Implementation:Online ml River Metrics MutualInfo
| Knowledge Sources | |
|---|---|
| Domains | Online_Learning, Evaluation_Metrics, Clustering |
| Last Updated | 2026-02-08 16:00 GMT |
Overview
Mutual information based metrics for measuring agreement between two clusterings or label assignments.
Description
This module provides three entropy-based metrics: MutualInfo (raw mutual information between two clusterings), NormalizedMutualInfo (MI normalized to [0,1] range using generalized mean of entropies), and AdjustedMutualInfo (MI adjusted for chance agreement). These metrics are symmetric, permutation-invariant, and useful for comparing clustering results or measuring label assignment agreement when ground truth may be unknown.
Usage
Use MutualInfo metrics to evaluate clustering algorithms or compare label assignments. MutualInfo measures raw similarity. NormalizedMutualInfo scales results between 0 (no mutual information) and 1 (perfect mutual information). AdjustedMutualInfo corrects for chance agreement and is preferred when you want to account for random agreement between clusterings. All three are symmetric and work without knowing which clustering is "true."
Code Reference
Source Location
- Repository: Online_ml_River
- File: river/metrics/mutual_info.py
Signature
class MutualInfo(metrics.base.MultiClassMetric):
def __init__(self, cm=None):
pass
class NormalizedMutualInfo(metrics.base.MultiClassMetric):
def __init__(self, cm=None, average_method="arithmetic"):
# average_method: 'min', 'max', 'arithmetic', 'geometric'
pass
class AdjustedMutualInfo(metrics.base.MultiClassMetric):
def __init__(self, cm=None, average_method="arithmetic"):
# average_method: 'min', 'max', 'arithmetic', 'geometric'
pass
Import
from river import metrics
I/O Contract
| Method | Parameters | Returns | Description |
|---|---|---|---|
| update | y_true, y_pred | None | Updates metric with true and predicted cluster labels |
| get | - | float | Returns mutual information score |
Note: These metrics do not support sample weights (works_with_weights returns False).
Usage Examples
from river import metrics
y_true = [1, 1, 2, 2, 3, 3]
y_pred = [1, 1, 1, 2, 2, 2]
# Raw Mutual Information
metric = metrics.MutualInfo()
for yt, yp in zip(y_true, y_pred):
metric.update(yt, yp)
print(metric.get())
# 0.0
# 0.0
# 0.0
# 0.215761
# 0.395752
# 0.462098
# Normalized Mutual Information (scales to 0-1)

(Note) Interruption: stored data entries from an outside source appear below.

Calculated properties

Q: What does Boltzmann equation in r2SCAN give for Hf$_2$Ac$_2$O$_5$S$_2$ [I4/mmm, #139] (temperature: 300)?
A: The Tr(κ$_L$)/3 (r2SCAN, T = 300 K) is 10.1 W/mK, the minimum over directions of the lattice thermal conductivity κ$_l$ at room temperature from r2SCAN Boltzmann transport is 5.69 W/mK, the ratio of maximum to minimum directional lattice thermal conductivity at room temperature from the Boltzmann transport equation with the r2SCAN functional is 2.15, the r2SCAN BTE mode-averaged phonon linewidth normalized by frequency at room temperature is 1.52 % and the fraction of the phonon thermal conductivity carried by interband tunneling at room temperature (r2SCAN BTE) is 2.23 %.

Q: What does Boltzmann equation in r2SCAN give for AlGa$_2$N$_3$ [P3m1, #156] (temperature: 300)?
A: The Tr(κ$_L$)/3 (r2SCAN, T = 300 K) is 116.9 W/mK, the minimum over directions of the lattice thermal conductivity κ$_l$ at room temperature from r2SCAN Boltzmann transport is 54.18 W/mK, the ratio of maximum to minimum directional lattice thermal conductivity at room temperature from the Boltzmann transport equation with the r2SCAN functional is 2.74 and the r2SCAN BTE mode-averaged phonon linewidth normalized by frequency at room temperature is 0.18 %.

Task: estimate the Boltzmann equation in r2SCAN result for PtPdS$_2$ [Pmna, #53] (temperature: 300).
Answer: Tr(κ$_L$)/3 (r2SCAN, T = 300 K) 40.9 W/mK, minimum over directions of the lattice thermal conductivity κ$_l$ at room temperature from r2SCAN Boltzmann transport 39.59 W/mK, ratio of maximum to minimum directional lattice thermal conductivity at room temperature from the Boltzmann transport equation with the r2SCAN functional 1.09, r2SCAN BTE mode-averaged phonon linewidth normalized by frequency at room temperature 0.30 % and fraction of the phonon thermal conductivity carried by interband tunneling at room temperature (r2SCAN BTE) 0.00 %

Task: estimate the Boltzmann equation in r2SCAN result for Sc$_2$PbTe$_4$ [Pnma, #62] (temperature: 300).
Answer: Tr(κ$_L$)/3 (r2SCAN, T = 300 K) 0.48 W/mK, minimum over directions of the lattice thermal conductivity κ$_l$ at room temperature from r2SCAN Boltzmann transport 0.35 W/mK, ratio of maximum to minimum directional lattice thermal conductivity at room temperature from the Boltzmann transport equation with the r2SCAN functional 2.09, r2SCAN BTE mode-averaged phonon linewidth normalized by frequency at room temperature 5.59 % and fraction of the phonon thermal conductivity carried by interband tunneling at room temperature (r2SCAN BTE) 36.53 %

Q: What does Boltzmann equation in r2SCAN give for Al$_3$MgSiAs$_5$ [C222$_1$, #20] (temperature: 300)?
A: The Tr(κ$_L$)/3 (r2SCAN, T = 300 K) is 31.8 W/mK, the minimum over directions of the lattice thermal conductivity κ$_l$ at room temperature from r2SCAN Boltzmann transport is 25.12 W/mK, the ratio of maximum to minimum directional lattice thermal conductivity at room temperature from the Boltzmann transport equation with the r2SCAN functional is 1.40 and the r2SCAN BTE mode-averaged phonon linewidth normalized by frequency at room temperature is 0.38 %.

Task: estimate the Boltzmann equation in r2SCAN result for SnGa$_2$ZnN$_4$ [Pmn2$_1$, #31] (temperature: 300).
Answer: Tr(κ$_L$)/3 (r2SCAN, T = 300 K) 66.9 W/mK, minimum over directions of the lattice thermal conductivity κ$_l$ at room temperature from r2SCAN Boltzmann transport 62.37 W/mK, ratio of maximum to minimum directional lattice thermal conductivity at room temperature from the Boltzmann transport equation with the r2SCAN functional 1.13, r2SCAN BTE mode-averaged phonon linewidth normalized by frequency at room temperature 0.33 % and fraction of the phonon thermal conductivity carried by interband tunneling at room temperature (r2SCAN BTE) 0.22 %

Task: estimate the Boltzmann equation in r2SCAN result for Be$_4$ZnTe$_5$ [I-4m2, #119] (temperature: 300).
Answer: Tr(κ$_L$)/3 (r2SCAN, T = 300 K) 24.2 W/mK, minimum over directions of the lattice thermal conductivity κ$_l$ at room temperature from r2SCAN Boltzmann transport 14.18 W/mK, ratio of maximum to minimum directional lattice thermal conductivity at room temperature from the Boltzmann transport equation with the r2SCAN functional 2.06, r2SCAN BTE mode-averaged phonon linewidth normalized by frequency at room temperature 0.40 % and fraction of the phonon thermal conductivity carried by interband tunneling at room temperature (r2SCAN BTE) 0.00 %

Q: What does Boltzmann equation in r2SCAN give for ZnCuScP$_2$ [P3m1, #156] (temperature: 300) (remark: without scattering by electrons)?
A: The Tr(κ$_L$)/3 (r2SCAN, T = 300 K) is 4.6 W/mK, the minimum over directions of the lattice thermal conductivity κ$_l$ at room temperature from r2SCAN Boltzmann transport is 3.08 W/mK and the ratio of maximum to minimum directional lattice thermal conductivity at room temperature from the Boltzmann transport equation with the r2SCAN functional is 1.74.

Task: estimate the Boltzmann equation in r2SCAN result for Zn$_2$GeP$_2$Se [I-4m2, #119] (temperature: 300).
Answer: Tr(κ$_L$)/3 (r2SCAN, T = 300 K) 20.8 W/mK, minimum over directions of the lattice thermal conductivity κ$_l$ at room temperature from r2SCAN Boltzmann transport 14.37 W/mK, ratio of maximum to minimum directional lattice thermal conductivity at room temperature from the Boltzmann transport equation with the r2SCAN functional 1.67, r2SCAN BTE mode-averaged phonon linewidth normalized by frequency at room temperature 0.72 % and fraction of the phonon thermal conductivity carried by interband tunneling at room temperature (r2SCAN BTE) 0.37 %

Q: What does Boltzmann equation in r2SCAN give for BaMgTe$_2$O$_6$ [Pnma, #62] (temperature: 300)?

metric_norm = metrics.NormalizedMutualInfo()
for yt, yp in zip(y_true, y_pred):
metric_norm.update(yt, yp)
print(metric_norm.get())
# 1.0
# 1.0
# 0.0
# 0.343711
# 0.458065
# 0.515803
# Adjusted Mutual Information (corrects for chance)
metric_adj = metrics.AdjustedMutualInfo()
for yt, yp in zip(y_true, y_pred):
metric_adj.update(yt, yp)
print(metric_adj.get())
# 1.0
# 1.0
# 0.0
# 0.0
# 0.105891
# 0.298792
# Using different normalization methods
metric_geom = metrics.NormalizedMutualInfo(average_method='geometric')
for yt, yp in zip(y_true, y_pred):
metric_geom.update(yt, yp)
print(metric_geom)
# NormalizedMutualInfo: 0.515804